In a Friday appearance on CNN, Swalwell said the move would come “from a place of retaliation, not from any substance or merit.”
“He’s doing that because I’m effective. I effectively, I think, held Donald Trump to account when I was on the Judiciary and Intelligence committees while he was in the White House, and so did Adam Schiff, who he’s also targeted,” he added.
“Look, any coach on a Sunday morning, on an NFL field would love to take the other team’s best players off the pitch and, and that’s what Kevin McCarthy is trying to do here.”
Schiff is also lashing back, accusing McCarthy of bowing to the wishes of Greene, a previous critic, simply to win her support in the Speaker’s vote.
“Well, I suspect he will do whatever Marjorie Taylor Greene wants him to do. He’s a very weak leader of this conference, meaning that he will adhere to the wishes of the lowest common denominator, and if that lowest common denominator wants to remove people from committees, that’s what they’ll do,” Schiff said Sunday on ABC’s “This Week” program.
For Swalwell, the GOP is focused on his relationship with a woman later revealed to be a Chinese spy. Christine Fang focused on a number of Bay Area politicians, aiding in Swalwell’s 2014 reelection campaign. After a defensive briefing from the FBI in 2015, Swalwell cut off ties with Fang. His connection with her was first reported five years later.
Mark Zaid, a national security law and clearance expert, suggested stripping Swalwell’s committee post based on the incident would be a partisan move, impacting a panel that until recently “had been largely immune to such dangers.”

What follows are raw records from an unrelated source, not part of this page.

DFT results

At the a calculation of effective masses (r2SCAN on HSE06's structure, without spin-orbit coupling) level, beta-SnS (Cmcm, No. 63) shows a minimum eigenvalue of the hole effective-mass tensor of 0.07 m₀, a largest principal effective mass of holes of 0.75 m₀, a separation ΔE between the top valence band and the next lower band at the hole band edge of 1.66 eV, a smallest vertical gap to the next band up among states near the conduction band edge of 2.64 eV, a smallest separation ΔE_min to the next band for near-edge hole states of 1.29 eV and a r2SCAN mean effective mass m* of the heavier carrier type of 0.25 m₀. Experimentally, SnS (orthorhombic, Pnma) has a hole mass of 0.95 m_e (density-of-states).
According to a calculation of effective masses (r2SCAN on HSE06's structure, without spin-orbit coupling), Ag4P2S7 (C2/c) has a minimum eigenvalue of the hole effective-mass tensor of 0.62 m₀, a largest principal effective mass of holes of 7.43 m₀, a separation ΔE between the top valence band and the next lower band at the hole band edge of 0.11 eV, a smallest vertical gap to the next band up among states near the conduction band edge of 0.15 eV, a smallest separation ΔE_min to the next band for near-edge hole states of 0.00 eV and an absolute CBM offset between spin channels of 0.00 eV.
According to a calculation of effective masses (r2SCAN on HSE06's structure, without spin-orbit coupling), MgSb2O6 (P312) has a minimum eigenvalue of the hole effective-mass tensor of 1.10 m₀, a largest principal effective mass of holes of 14.79 m₀, a separation ΔE between the top valence band and the next lower band at the hole band edge of 0.65 eV, a smallest vertical gap to the next band up among states near the conduction band edge of 5.00 eV and a smallest separation ΔE_min to the next band for near-edge hole states of 0.00 eV.
At the a calculation of effective masses (r2SCAN on HSE06's structure, without spin-orbit coupling) level, Cs2Al2As2O7 (P-3m1) shows a minimum eigenvalue of the hole effective-mass tensor of 5.73 m₀, a separation ΔE between the top valence band and the next lower band at the hole band edge of 0.04 eV, a smallest vertical gap to the next band up among states near the conduction band edge of 0.84 eV and a smallest separation ΔE_min to the next band for near-edge hole states of 0.00 eV.
According to a calculation of effective masses (r2SCAN on HSE06's structure, without spin-orbit coupling), CdAs2O6 (P-31m) has a minimum eigenvalue of the hole effective-mass tensor of 2.16 m₀, a largest principal effective mass of holes of 2.24 m₀, a separation ΔE between the top valence band and the next lower band at the hole band edge of 0.28 eV, a smallest vertical gap to the next band up among states near the conduction band edge of 3.04 eV and a smallest separation ΔE_min to the next band for near-edge hole states of 0.00 eV.
At the a calculation of effective masses (r2SCAN on HSE06's structure, without spin-orbit coupling) level, CdSbS2Cl (Pnma) shows a minimum eigenvalue of the hole effective-mass tensor of 2.08 m₀, a largest principal effective mass of holes of 3.35 m₀, a separation ΔE between the top valence band and the next lower band at the hole band edge of 0.08 eV, a smallest vertical gap to the next band up among states near the conduction band edge of 0.00 eV, a smallest separation ΔE_min to the next band for near-edge hole states of 0.00 eV and an absolute CBM offset between spin channels of 0.00 eV.
According to a calculation of effective masses (r2SCAN on HSE06's structure, without spin-orbit coupling), chalcopyrite CdSiAs2 has a minimum eigenvalue of the hole effective-mass tensor of 0.18 m₀, a largest principal effective mass of holes of 0.46 m₀, a separation ΔE between the top valence band and the next lower band at the hole band edge of 0.27 eV, a smallest vertical gap to the next band up among states near the conduction band edge of 0.32 eV, a smallest separation ΔE_min to the next band for near-edge hole states of 0.20 eV and a r2SCAN mean effective mass m* of the heavier carrier type of 0.30 m₀.
At the r2SCAN+D4 level, MoO3-II shows a minimum eigenvalue of the hole effective-mass tensor of 0.92 m₀, a separation ΔE between the top valence band and the next lower band at the hole band edge of 0.00 eV and an average in-plane hole effective mass of 1.21 m₀.
At the a calculation of effective masses (r2SCAN on HSE06+D3's structure, without spin-orbit coupling) level, HfSnTe4 (Cmc21) shows a minimum eigenvalue of the hole effective-mass tensor of 0.25 m₀, a largest principal effective mass of holes of 0.74 m₀, a separation ΔE between the top valence band and the next lower band at the hole band edge of 0.61 eV, a smallest vertical gap to the next band up among states near the conduction band edge of 0.00 eV and a smallest separation ΔE_min to the next band for near-edge hole states of 0.46 eV.
At the a calculation of effective masses (r2SCAN on HSE06's structure, without spin-orbit coupling) level, spinel CdAl2O4 (Fd-3m) shows a minimum eigenvalue of the hole effective-mass tensor of 1.53 m₀, a largest principal effective mass of holes of 1.53 m₀, a separation ΔE between the top valence band and the next lower band at the hole band edge of 0.07 eV, a smallest vertical gap to the next band up among states near the conduction band edge of 4.02 eV and a smallest separation ΔE_min to the next band for near-edge hole states of 0.00 eV.
At the DFT-r2SCAN level, Cd3AsSeCl (Cm, No. 8) shows a minimum eigenvalue of the hole effective-mass tensor of 0.17 m₀, a largest principal effective mass of holes of 4.70 m₀, a valence-band DOS effective mass of 1.10 m₀, a separation ΔE between the top valence band and the next lower band at the hole band edge of 0.90 eV, a smallest separation ΔE_min to the next band for near-edge hole states of 0.53 eV and an energy separation between the VBM and the opposite-spin valence band edge of 0.00 eV.
According to a calculation of effective masses (r2SCAN on HSE06's structure, without spin-orbit coupling), LaTiO2N (Ima2) has a minimum eigenvalue of the hole effective-mass tensor of 0.34 m₀, a largest principal effective mass of holes of 22.84 m₀, a separation ΔE between the top valence band and the next lower band at the hole band edge of 0.98 eV, a smallest vertical gap to the next band up among states near the conduction band edge of 0.04 eV, a smallest separation ΔE_min to the next band for near-edge hole states of 0.67 eV and a r2SCAN mean effective mass m* of the heavier carrier type of 0.96 m₀.
At the a calculation of effective masses (r2SCAN on HSE06+D3's structure, without spin-orbit coupling) level, BaYAgTe3 (Cmcm, No. 63) shows a minimum eigenvalue of the hole effective-mass tensor of 0.22 m₀, a largest principal effective mass of holes of 0.65 m₀, a separation ΔE between the top valence band and the next lower band at the hole band edge of 0.10 eV, a smallest vertical gap to the next band up among states near the conduction band edge of 0.21 eV, a smallest separation ΔE_min to the next band for near-edge hole states of 0.04 eV and a r2SCAN mean effective mass m* of the heavier carrier type of 0.61 m₀.
According to a calculation of effective masses (r2SCAN on HSE06's structure, without spin-orbit coupling), CdGa2SiN4 (I-42m, No. 121) has a minimum eigenvalue of the hole effective-mass tensor of 1.17 m₀, a largest principal effective mass of holes of 1.63 m₀, a separation ΔE between the top valence band and the next lower band at the hole band edge of 1.35 eV, a smallest vertical gap to the next band up among states near the conduction band edge of 1.37 eV and a smallest separation ΔE_min to the next band for near-edge hole states of 1.10 eV.
At the a calculation of effective masses (r2SCAN on HSE06+D3's structure, without spin-orbit coupling) level, SbSeBr (Pnma, No. 62) shows a minimum eigenvalue of the hole effective-mass tensor of 0.46 m₀, a largest principal effective mass of holes of 1.11 m₀, a separation ΔE between the top valence band and the next lower band at the hole band edge of 0.54 eV, a smallest vertical gap to the next band up among states near the conduction band edge of 0.00 eV, a smallest separation ΔE_min to the next band for near-edge hole states of 0.42 eV and a limited DOS mass of electrons calculated with r2SCAN of 0.97 m₀.
According to a calculation of effective masses (r2SCAN on HSE06+D3's structure, without spin-orbit coupling), CuTe2I (P21/c) has a minimum eigenvalue of the hole effective-mass tensor of 0.93 m₀, a largest principal effective mass of holes of 2.08 m₀, a separation ΔE between the top valence band and the next lower band at the hole band edge of 0.25 eV, a smallest vertical gap to the next band up among states near the conduction band edge of 0.02 eV and a smallest separation ΔE_min to the next band for near-edge hole states of 0.00 eV.
At the a calculation of effective masses (r2SCAN on HSE06's structure, without spin-orbit coupling) level, CuInSi2As4 (I-4, No. 82) shows a minimum eigenvalue of the hole effective-mass tensor of 0.30 m₀, a largest principal effective mass of holes of 0.49 m₀, a separation ΔE between the top valence band and the next lower band at the hole band edge of 0.16 eV, a smallest vertical gap to the next band up among states near the conduction band edge of 0.22 eV, a smallest separation ΔE_min to the next band for near-edge hole states of 0.09 eV and an absolute CBM offset between spin channels of 0.00 eV.
According to a calculation of effective masses (r2SCAN on HSE06's structure, without spin-orbit coupling), GaBN2 (I-42d) has a minimum eigenvalue of the hole effective-mass tensor of 0.82 m₀, a largest principal effective mass of holes of 0.91 m₀, a separation ΔE between the top valence band and the next lower band at the hole band edge of 0.11 eV, a smallest vertical gap to the next band up among states near the conduction band edge of 1.03 eV and a smallest separation ΔE_min to the next band for near-edge hole states of 0.04 eV.
At the a calculation of effective masses (r2SCAN on HSE06's structure, without spin-orbit coupling) level, ZnCN2 (I-42d, No. 122) shows a minimum eigenvalue of the hole effective-mass tensor of 1.12 m₀, a largest principal effective mass of holes of 4.95 m₀, a separation ΔE between the top valence band and the next lower band at the hole band edge of 0.30 eV, a minimum vertical separation between the two lowest conduction bands near the CBM (r2SCAN) of 0.95 eV and a smallest separation ΔE_min to the next band for near-edge hole states of 0.02 eV.
At the a calculation of effective masses (r2SCAN on HSE06+D3's structure, without spin-orbit coupling) level, ZrCl2 (P63/mmc, No. 194) shows a minimum eigenvalue of the hole effective-mass tensor of 0.48 m₀, a largest principal effective mass of holes of 6.29 m₀, a valence-band DOS effective mass of 1.66 m₀, a separation ΔE between the top valence band and the next lower band at the hole band edge of 0.08 eV and a smallest separation ΔE_min to the next band for near-edge hole states of 0.00 eV.
According to r2SCAN+D4, ordered ScOI0.5Cl0.5 (Pmm2, No. 25) has a minimum eigenvalue of the hole effective-mass tensor of 0.21 m₀, a separation ΔE between the top valence band and the next lower band at the hole band edge of 1.87 eV and an average in-plane hole effective mass of 0.39 m₀.
According to a calculation of effective masses (r2SCAN on HSE06's structure, without spin-orbit coupling), Sr2SeS (R-3m) has a minimum eigenvalue of the hole effective-mass tensor of 0.84 m₀, a largest principal effective mass of holes of 1.06 m₀, a separation ΔE between the top valence band and the next lower band at the hole band edge of 0.00 eV, a minimum vertical separation between the two lowest conduction bands near the CBM (r2SCAN) of 2.53 eV, a smallest separation ΔE_min to the next band for near-edge hole states of 0.00 eV and an absolute CBM offset between spin channels of 0.00 eV.
At the a calculation of effective masses (r2SCAN on HSE06+D3's structure, without spin-orbit coupling) level, CuSbSe2 (Pnma, No. 62) shows a minimum eigenvalue of the hole effective-mass tensor of 0.29 m₀, a largest principal effective mass of holes of 0.62 m₀, a separation ΔE between the top valence band and the next lower band at the hole band edge of 0.76 eV, a smallest vertical gap to the next band up among states near the conduction band edge of 0.08 eV and a smallest separation ΔE_min to the next band for near-edge hole states of 0.44 eV.
According to a calculation of effective masses (r2SCAN on HSE06's structure, without spin-orbit coupling), MgSc2S4 (Imma, No. 74) has a minimum eigenvalue of the hole effective-mass tensor of 0.61 m₀, a largest principal effective mass of holes of 1.92 m₀, a separation ΔE between the top valence band and the next lower band at the hole band edge of 0.08 eV, a smallest vertical gap to the next band up among states near the conduction band edge of 0.02 eV, a smallest separation ΔE_min to the next band for near-edge hole states of 0.02 eV and a r2SCAN mean effective mass m* of the heavier carrier type of 0.96 m₀.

“Members of Congress are granted access to classified information by virtue of their elected position and are not subject to the Executive Branch’s investigatory or due process system,” he said, dismissing McCarthy’s claims Swalwell would be unable to secure a clearance.
“A determination of trustworthiness is based on a set of adjudicative guidelines and it is dangerous, and indeed irresponsible, to assess another member’s potential situation, particularly if living in a glass house as so many serving in Congress likely do.”
For Schiff, McCarthy has accused him of lying in the broader context of the investigation into ties between Trump and Russia.
Bergreen pointed to the now discredited Steele dossier — named after former British intelligence officer Christopher Steele — that emerged early in the investigation.
“McCarthy is saying that because Schiff was trying to track down some of the weeds in the Steele dossier, and he would discuss that not only in the committee, but when asked about in the press, that somehow that rendered him unfit to hold a committee chairmanship or even a position on the committee, because it turned out that not everything in the Steele dossier was true, which is a standard of idiocy,” he said.
“If that’s the standard, then I guess anyone who was part of the Benghazi witch hunt … I guess maybe they ought to be sort of not allowed to serve on a committee,” he added.